An Iranian woman granted a reprieve from being stoned to death on dubious adultery charges has appeared on state-run TV to "confess" to complicity in murder and denounce the lawyer who previously saved her life. There are reports that she was tortured before the appearance.

Sakineh Mohammadi Ashtiani, a 43-year-old mother of two, initially was convicted of an "illicit relationship" after the death of her husband in 2005. She suffered 99 lashes and was sentenced to be stoned to death. Ashtiani had retracted a confession she said was obtained under duress in 2006, and strenuously denied all the charges against her. Her lawyer, Mohammad Mostafaei, launched a campaign that brought international condemnation of her death sentence, which authorities eventually stayed.

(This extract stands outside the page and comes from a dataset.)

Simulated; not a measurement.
{"material": "amorphous SiO₂/largely crystalline HfO₂ with an oxide layer of 50% Al and 50% Dy", "family": "dipole layers between amorphous silica and largely crystalline hafnia", "design": {"dopant": "Al", "codopant": "Dy", "share": 50}, "added_cations_1e14_per_cm2": {"Al": 3.63, "Dy": 3.63}, "method": "Learned potentials made this structure. NEP89 quenched the two films, and PET-MAD relaxed them, and then, with every mass set to 25 u, melted the middle of the stack at 5000 K, held it at 3200 K for 4.5 ps, cooled it to 1400 K in 9 ps and then to 100 K, and relaxed it. r²SCAN in our DFT code at 500 eV (PAW, Γ point, dipole correction) then relaxed it for up to 12 steps, towards 0.12 eV/Å. Atoms tagged 0 stayed where the potentials put them, and those tagged 2 moved as one body. The undoped stacks' and crystalline oxides' values were calculated beforehand in our DFT code, with the same PAW files. A threshold shift is the vacuum step of a blank, which is the same stack with a layer of HfO₂, less this stack's. The learned potential is poor for open 4f shells, so it melted Y in place of Dy, and only the DFT relaxation tells the two apart. There Dy is trivalent, with its 4f electrons held in the core, so their levels are left out of the gap.", "check_against_measurements": "This method missed its check: for six elements, differences between mean shifts were 0.32 V off, where 0.25 was allowed and predicting no change gives 0.44. That supports a large change's direction, and not its size. The other quantities are unchecked. Measured with Al alone, in other stacks: +40 mV for each 10¹⁴/cm² (Suarez-Segovia et al., IEEE Electron Device Letters), and +0.12 V for 0.56 nm of its oxide (Zheng et al., IEEE Transactions on Electron Devices, 2022). Measured with Dy alone, in other stacks: about −0.25 V from a 1 nm cap, of which an unknown share reached the interface (Van Elshocht et al., Journal of Vacuum Science and Technology B 27, 209, 2009).", "limits": "There is no silicon channel, gate metal or fixed charge, and the layer was put at the interface by hand. The potentials have no explicit long-range electrostatics. PET-MAD's energies favour large dipoles more than r²SCAN's do, so it probably exaggerates differences between layers. The slab's free faces can set its gap. The melt's height is fixed by an assumed volume for each oxide, which the added thickness mostly repeats.", "note": "This is one small glass. Its step scatters from glass to glass by 0.6 to 1.2 V, depending on the layer, so only the mean of many is a prediction. A state's shares are as our DFT code divides it among the atoms, and another division would give other shares.", "caution": "Some of these results are doubtful; see the notes after them.", "zero_of_the_shifts": "The blank only adds HfO₂ to HfO₂, which should shift nothing, yet its vacuum step lies 0.26 ± 0.05 V from that of the stack with no layer, for an unknown cause. So the zero of these shifts is unsure by about that much, and those from the blank were mostly more negative than the measured ones. This layer's mean shift is negative from the blank and positive from the stack with no layer, so the calculation doesn't show which way it moves a threshold.", "threshold_shift_of_all_cells_V": {"mean": -0.203, "standard_error": 0.077, "cells": 127, "mean_from_the_stack_with_no_layer": 0.067}, "r2SCAN": {"vacuum_step_hafnia_less_silica_eV": -1.083, "slab_gap_eV": 4.485, "highest_filled_state_shares": {"O": 0.96, "Si": 0.01, "Hf": 0.02, "Dy": 0.01, "Al": 0.0}, "lowest_empty_state_shares": {"O": 0.61, "Si": 0.09, "Hf": 0.07, "Dy": 0.17, "Al": 0.06}, "threshold_shift_V": -0.708, "largest_force_left_eV_per_angstrom": 0.114, "dopants": {"Al": {"effective_coordination_number": 4.44, "oxygen_bond_angstrom": 1.836, "share_of_its_oxygens_on_Si": 0.44, "share_of_its_oxygens_on_Hf": 0.5}, "Dy": {"effective_coordination_number": 4.52, "oxygen_bond_angstrom": 2.2, "share_of_its_oxygens_on_Si": 0.5, "share_of_its_oxygens_on_Hf": 0.5}}, "Si_O_Si_bridges": 40, "oxygens_on_one_Si": 16, "O_O_bonds": 0}, "structure_from_the_learned_potentials": {"cell_angstrom": [10.5, 10.5, 29.0], "elements": "O O Si O Si O Si O O O O Si O Si O O Si O O O O O O Si O O O O Si O O O Si Si Si O O Si O O Si O Si O O Si Si O O Si O Si Si O Si Si O O O O O O O O O O O Si O O Si Si Hf O O Hf O Hf Hf O O O O O O Hf O Hf O O O O O Hf Hf O Hf Hf O O Hf Hf O O Hf Hf Hf O O Hf O Hf O O O O O O Hf Hf O O O Hf O Hf O O O O O O O O O O O O Hf O O O Hf Hf Dy O O O Dy O Al Al Dy O O O O Al Dy O O O Al O", "tags": "11100011000100101010111111001111011110100100110001010000101110011011010122222211221222221121222212211121121121211122221212121121112111112112112111111111111111111111", "positions_angstrom": [[6.793, 2.86, 10.811], [3.938, 6.269, 9.825], [0.75, 5.404, 11.13], [10.055, 2.446, 9.23], [4.059, 4.326, 6.28], [10.076, 6.903, 8.072], [4.863, 5.577, 13.73], [7.868, 3.344, 16.497], [9.13, 8.247, 6.194], [6.52, 6.773, 8.035], [8.006, 0.011, 6.126], [4.477, 10.181, 11.953], [5.602, 4.932, 6.215], [1.937, 6.441, 5.973], [1.402, 7.774, 10.003], [5.473, 0.71, 6.863], [5.154, 6.543, 10.855], [7.048, 4.171, 8.267], [9.087, 8.233, 12.105], [9.766, 10.467, 7.979], [9.075, 0.189, 10.407], [5.676, 7.998, 10.29], [4.336, 0.712, 10.627], [2.994, 1.092, 9.735], [4.548, 3.743, 9.835], [9.735, 5.969, 10.774], [3.003, 5.303, 5.435], [2.064, 6.485, 7.598], [9.967, 0.055, 11.764], [5.199, 4.118, 13.222], [2.128, 2.383, 10.204], [4.613, 6.509, 12.39], [3.913, 1.186, 6.707], [8.509, 6.918, 11.217], [6.238, 3.96, 9.796], [6.039, 4.324, 18.07], [3.642, 5.555, 14.847], [9.46, 9.825, 6.489], [6.316, 5.469, 10.437], [7.665, 1.368, 8.32], [1.809, 9.397, 6.23], [8.16, 7.712, 9.861], [6.841, 5.403, 7.212], [6.835, 9.361, 8.239], [8.979, 10.493, 13.082], [0.559, 2.564, 10.618], [6.793, 7.977, 9.094], [0.389, 10.054, 5.705], [3.007, 0.001, 5.997], [2.844, 4.424, 15.738], [3.948, 2.685, 5.988], [3.384, 4.834, 9.333], [1.074, 7.456, 8.433], [0.328, 6.162, 5.668], [9.141, 1.09, 8.995], [9.542, 6.713, 6.546], [3.076, 6.512, 18.163], [3.537, 4.511, 7.761], [3.361, 8.983, 11.681], [7.625, 8.445, 14.462], [0.365, 3.874, 11.523], [3.166, 1.264, 8.152], [1.465, 8.93, 7.793], [0.3, 1.424, 11.756], [4.051, 0.653, 13.181], [2.218, 7.992, 5.468], [0.7, 9.365, 11.979], [7.097, 1.962, 16.206], [8.254, 5.712, 6.432], [1.974, 10.348, 9.959], [6.946, 0.243, 7.369], [1.928, 9.045, 10.889], [9.919, 8.844, 23.128], [2.915, 2.347, 21.559], [8.164, 4.751, 23.555], [8.168, 0.937, 22.04], [9.913, 2.349, 21.556], [4.666, 0.937, 22.043], [1.356, 5.304, 18.207], [8.015, 1.261, 19.908], [2.916, 7.595, 21.543], [1.167, 9.989, 23.56], [6.319, 1.538, 17.709], [8.17, 9.993, 23.561], [9.917, 5.068, 21.74], [6.418, 8.846, 23.132], [6.416, 10.322, 21.751], [1.169, 6.183, 22.023], [9.95, 1.393, 18.143], [8.125, 0.649, 16.218], [4.664, 9.992, 23.566], [1.327, 3.713, 19.464], [9.922, 7.595, 21.54], [2.918, 3.6, 23.141], [6.416, 3.604, 23.136], [8.165, 2.307, 23.512], [2.962, 2.504, 19.427], [9.915, 3.601, 23.138], [9.918, 10.322, 21.744], [0.13, 6.934, 17.597], [4.655, 10.412, 18.138], [7.896, 5.006, 17.74], [4.668, 2.305, 23.516], [4.42, 3.835, 19.702], [6.449, 7.813, 19.398], [1.167, 0.936, 22.038], [8.229, 0.073, 18.312], [2.853, 3.004, 15.05], [1.167, 7.547, 23.499], [9.923, 7.844, 19.333], [1.167, 4.745, 23.556], [9.866, 2.866, 19.43], [9.496, 6.196, 13.802], [2.876, 9.376, 18.007], [6.417, 5.068, 21.735], [8.17, 7.553, 23.494], [6.412, 2.348, 21.556], [2.919, 5.065, 21.742], [2.911, 7.97, 19.487], [8.168, 6.186, 22.021], [6.206, 1.898, 14.88], [4.668, 4.75, 23.557], [8.164, 6.467, 19.471], [2.917, 8.844, 23.131], [1.043, 9.011, 19.588], [10.32, 6.427, 15.67], [1.163, 2.302, 23.513], [4.723, 8.993, 19.624], [1.095, 6.446, 19.911], [0.316, 8.138, 14.68], [6.419, 7.598, 21.542], [3.07, 1.359, 17.732], [4.658, 9.935, 16.123], [4.812, 6.451, 19.956], [8.265, 9.009, 19.661], [1.823, 5.022, 9.905], [4.671, 7.552, 23.494], [8.039, 3.744, 19.506], [6.24, 2.788, 19.455], [2.917, 10.32, 21.747], [1.359, 1.16, 19.88], [4.707, 1.229, 19.842], [4.668, 6.184, 22.021], [1.166, 0.04, 18.132], [5.807, 2.243, 12.734], [5.937, 6.765, 17.697], [3.235, 4.285, 17.357], [9.835, 9.413, 17.602], [5.951, 8.178, 16.013], [6.55, 9.346, 17.867], [7.76, 6.58, 14.131], [0.036, 7.518, 13.016], [3.214, 0.944, 15.302], [1.323, 5.113, 15.97], [8.334, 6.24, 16.054], [7.397, 6.567, 12.338], [9.92, 4.453, 18.024], [7.653, 9.226, 12.878], [9.832, 10.052, 15.361], [1.207, 0.277, 16.001], [1.228, 6.434, 12.286], [6.087, 9.883, 12.276], [4.597, 5.368, 18.476], [6.046, 6.313, 14.604]]}, "structure_after_r2SCAN": {"cell_angstrom": [10.5, 10.5, 29.0], "elements": "O O Si O Si O Si O O O O Si O Si O O Si O O O O O O Si O O O O Si O O O Si Si Si O O Si O O Si O Si O O Si Si O O Si O Si Si O Si Si O O O O O O O O O O O Si O O Si Si Hf O O Hf O Hf Hf O O O O O O Hf O Hf O O O O O Hf Hf O Hf Hf O O Hf Hf O O Hf Hf Hf O O Hf O Hf O O O O O O Hf Hf O O O Hf O Hf O O O O O O O O O O O O Hf O O O Hf Hf Dy O O O Dy O Al Al Dy O O O O Al Dy O O O Al O", "tags": "11100011000100101010111111001111011110100100110001010000101110011011010122222211221222221121222212211121121121211122221212121121112111112112112111111111111111111111", "positions_angstrom": [[6.885, 2.853, 10.73], [3.952, 6.242, 9.838], [0.798, 5.367, 11.096], [10.055, 2.446, 9.23], [4.059, 4.326, 6.28], [10.076, 6.903, 8.072], [4.987, 5.594, 13.663], [8.036, 3.467, 16.25], [9.13, 8.247, 6.194], [6.52, 6.773, 8.035], [8.006, 0.011, 6.126], [4.583, 10.159, 11.824], [5.602, 4.932, 6.215], [1.937, 6.441, 5.973], [1.44, 7.772, 9.986], [5.473, 0.71, 6.863], [5.181, 6.538, 10.848], [7.048, 4.171, 8.267], [9.206, 8.292, 11.952], [9.766, 10.467, 7.979], [9.102, 0.164, 10.376], [5.681, 7.992, 10.269], [4.42, 0.671, 10.495], [3.026, 1.085, 9.72], [4.586, 3.72, 9.827], [9.808, 5.975, 10.707], [3.003, 5.303, 5.435], [2.064, 6.485, 7.598], [10.03, 0.013, 11.701], [5.3, 4.178, 13.055], [2.17, 2.371, 10.214], [4.66, 6.577, 12.382], [3.913, 1.186, 6.707], [8.602, 6.957, 11.13], [6.271, 3.961, 9.772], [6.104, 4.396, 17.694], [3.817, 5.538, 14.814], [9.46, 9.825, 6.489], [6.336, 5.459, 10.437], [7.665, 1.368, 8.32], [1.809, 9.397, 6.23], [8.196, 7.709, 9.78], [6.841, 5.403, 7.212], [6.835, 9.361, 8.239], [9.041, 10.485, 13.001], [0.588, 2.547, 10.596], [6.793, 7.977, 9.094], [0.389, 10.054, 5.705], [3.007, 0.001, 5.997], [2.941, 4.367, 15.553], [3.948, 2.685, 5.988], [3.414, 4.807, 9.336], [1.074, 7.456, 8.433], [0.328, 6.162, 5.668], [9.141, 1.09, 8.995], [9.542, 6.713, 6.546], [3.286, 6.524, 17.815], [3.537, 4.511, 7.761], [3.452, 8.964, 11.605], [7.756, 8.476, 14.332], [0.383, 3.853, 11.509], [3.166, 1.264, 8.152], [1.465, 8.93, 7.793], [0.358, 1.382, 11.709], [4.138, 0.671, 13.005], [2.218, 7.992, 5.468], [0.808, 9.349, 11.961], [7.294, 2.077, 15.938], [8.254, 5.712, 6.432], [2.01, 10.343, 9.937], [6.946, 0.243, 7.369], [2.014, 9.035, 10.845], [10.092, 9.016, 22.79], [3.089, 2.519, 21.222], [8.338, 4.923, 23.217], [8.341, 1.109, 21.702], [10.087, 2.521, 21.219], [4.84, 1.109, 21.705], [1.474, 5.377, 17.944], [8.18, 1.453, 19.577], [3.089, 7.767, 21.205], [1.341, 10.161, 23.222], [6.486, 1.645, 17.406], [8.344, 10.165, 23.223], [10.091, 5.24, 21.402], [6.591, 9.018, 22.794], [6.589, 10.494, 21.413], [1.342, 6.354, 21.685], [10.128, 1.497, 17.87], [8.316, 0.767, 15.958], [4.837, 10.164, 23.228], [1.418, 3.834, 19.237], [10.096, 7.767, 21.202], [3.091, 3.772, 22.803], [6.59, 3.776, 22.798], [8.338, 2.479, 23.174], [3.098, 2.675, 19.054], [10.089, 3.773, 22.801], [10.092, 10.494, 21.406], [0.314, 7.049, 17.285], [4.802, 10.526, 17.834], [7.952, 5.165, 17.474], [4.842, 2.477, 23.178], [4.582, 3.984, 19.446], [6.648, 7.984, 19.106], [1.341, 1.108, 21.701], [8.39, 0.212, 18.029], [2.99, 3.007, 14.766], [1.34, 7.718, 23.161], [10.092, 7.994, 19.011], [1.341, 4.917, 23.218], [9.966, 3.015, 19.109], [9.601, 6.24, 13.573], [3.038, 9.432, 17.663], [6.591, 5.24, 21.397], [8.343, 7.725, 23.156], [6.586, 2.52, 21.218], [3.092, 5.237, 21.404], [3.084, 8.038, 19.128], [8.341, 6.358, 21.683], [6.414, 1.989, 14.616], [4.842, 4.921, 23.219], [8.358, 6.623, 19.198], [3.09, 9.016, 22.793], [1.225, 9.133, 19.284], [10.473, 6.401, 15.428], [1.336, 2.474, 23.175], [4.88, 9.113, 19.294], [1.301, 6.601, 19.575], [0.46, 8.137, 14.506], [6.592, 7.77, 21.204], [3.206, 1.414, 17.407], [4.817, 10.033, 15.834], [4.976, 6.617, 19.627], [8.428, 9.173, 19.391], [1.848, 4.97, 9.869], [4.844, 7.724, 23.156], [8.134, 3.924, 19.198], [6.377, 2.912, 19.136], [3.09, 10.492, 21.409], [1.582, 1.286, 19.549], [4.854, 1.384, 19.496], [4.841, 6.356, 21.684], [1.34, 0.141, 17.858], [5.832, 2.269, 12.577], [6.262, 6.843, 17.443], [3.209, 4.165, 17.198], [9.969, 9.499, 17.354], [6.072, 8.271, 15.776], [6.716, 9.472, 17.572], [7.889, 6.609, 14.012], [0.172, 7.571, 12.847], [3.269, 0.934, 15.062], [1.443, 5.076, 15.712], [8.494, 6.302, 15.809], [7.457, 6.693, 12.237], [10.041, 4.6, 17.73], [7.736, 9.222, 12.742], [9.945, 10.044, 15.15], [1.304, 0.317, 15.732], [1.344, 6.41, 12.202], [6.174, 9.849, 12.155], [4.759, 5.458, 18.255], [6.189, 6.321, 14.499]]}, "notes_on_the_results": {"known_limit": "Where our DFT code holds a lanthanide's 4f shell in the core, it uses pslibrary's PAW files with an added f projector. That projector was set by agreement with VASP, so a repeat in VASP isn't wholly independent. "}, "run_times": ["melt and quench of 2 cells with the learned potential PET-MAD, 64 runs (164 atoms): 2,225 to 6,183 s each on 4 vCPUs (AMD EPYC, Intel Xeon).", "r²SCAN relaxation in our DFT code, 128 runs (164 atoms): 113 to 864 s each on 16 vCPUs (AMD EPYC, Intel Xeon).", "HSE06 single point in our DFT code, 4 runs (164 atoms): 510 to 821 s each on 16 vCPUs (AMD EPYC, Intel Xeon)."]}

But since the Iranian judiciary granted her a reprieve, the government in Tehran, reportedly embarrassed by the global attention, brought Mostafaei in for hours of questioning at the notorious Evin prison. When he used a brief release to flee the country by car, on foot, and horseback into Turkey and then on to Norway, his wife and brother-in-law were arrested as a way to try to pressure him into returning.

Now, with the high-profile Mostafaei unable to work for his clients, Ashtiani apparently was forced to appear last night on a television show called "20:30." Another of her lawyers, Houtan Kian, told The Guardian newspaper that "she was severely beaten up and tortured" for two days, "until she accepted to appear in front of camera."

The purported TV confession, made by a woman named as Ashtiani, with her face covered, moves away from the adultery charge that initially led to her stoning sentence. In the interview, according to the BBC, the woman says she knew that her husband was to be murdered by his cousin in 2005, and that the man came to her house with "electric devices, wire, and gloves. He then killed my husband by electrocuting him. He asked me before to send my children to their grandmother's house."

A judge, also interviewed during the show, according to Agence France-Presse, said Ashtiani had injected her husband with a substance to make him fall asleep before the electric shock was administered.

The broadcast also denounced "Western propaganda" about Ashtiani's case, and the woman criticized Mostafaei, asking, "Why has he taken my case to the TV? Why has he disgraced me?" There are widespread fears that despite (or perhaps because of) worldwide condemnation by governments and human-rights groups, Ashtiani will now be swiftly executed, probably by hanging rather than stoning.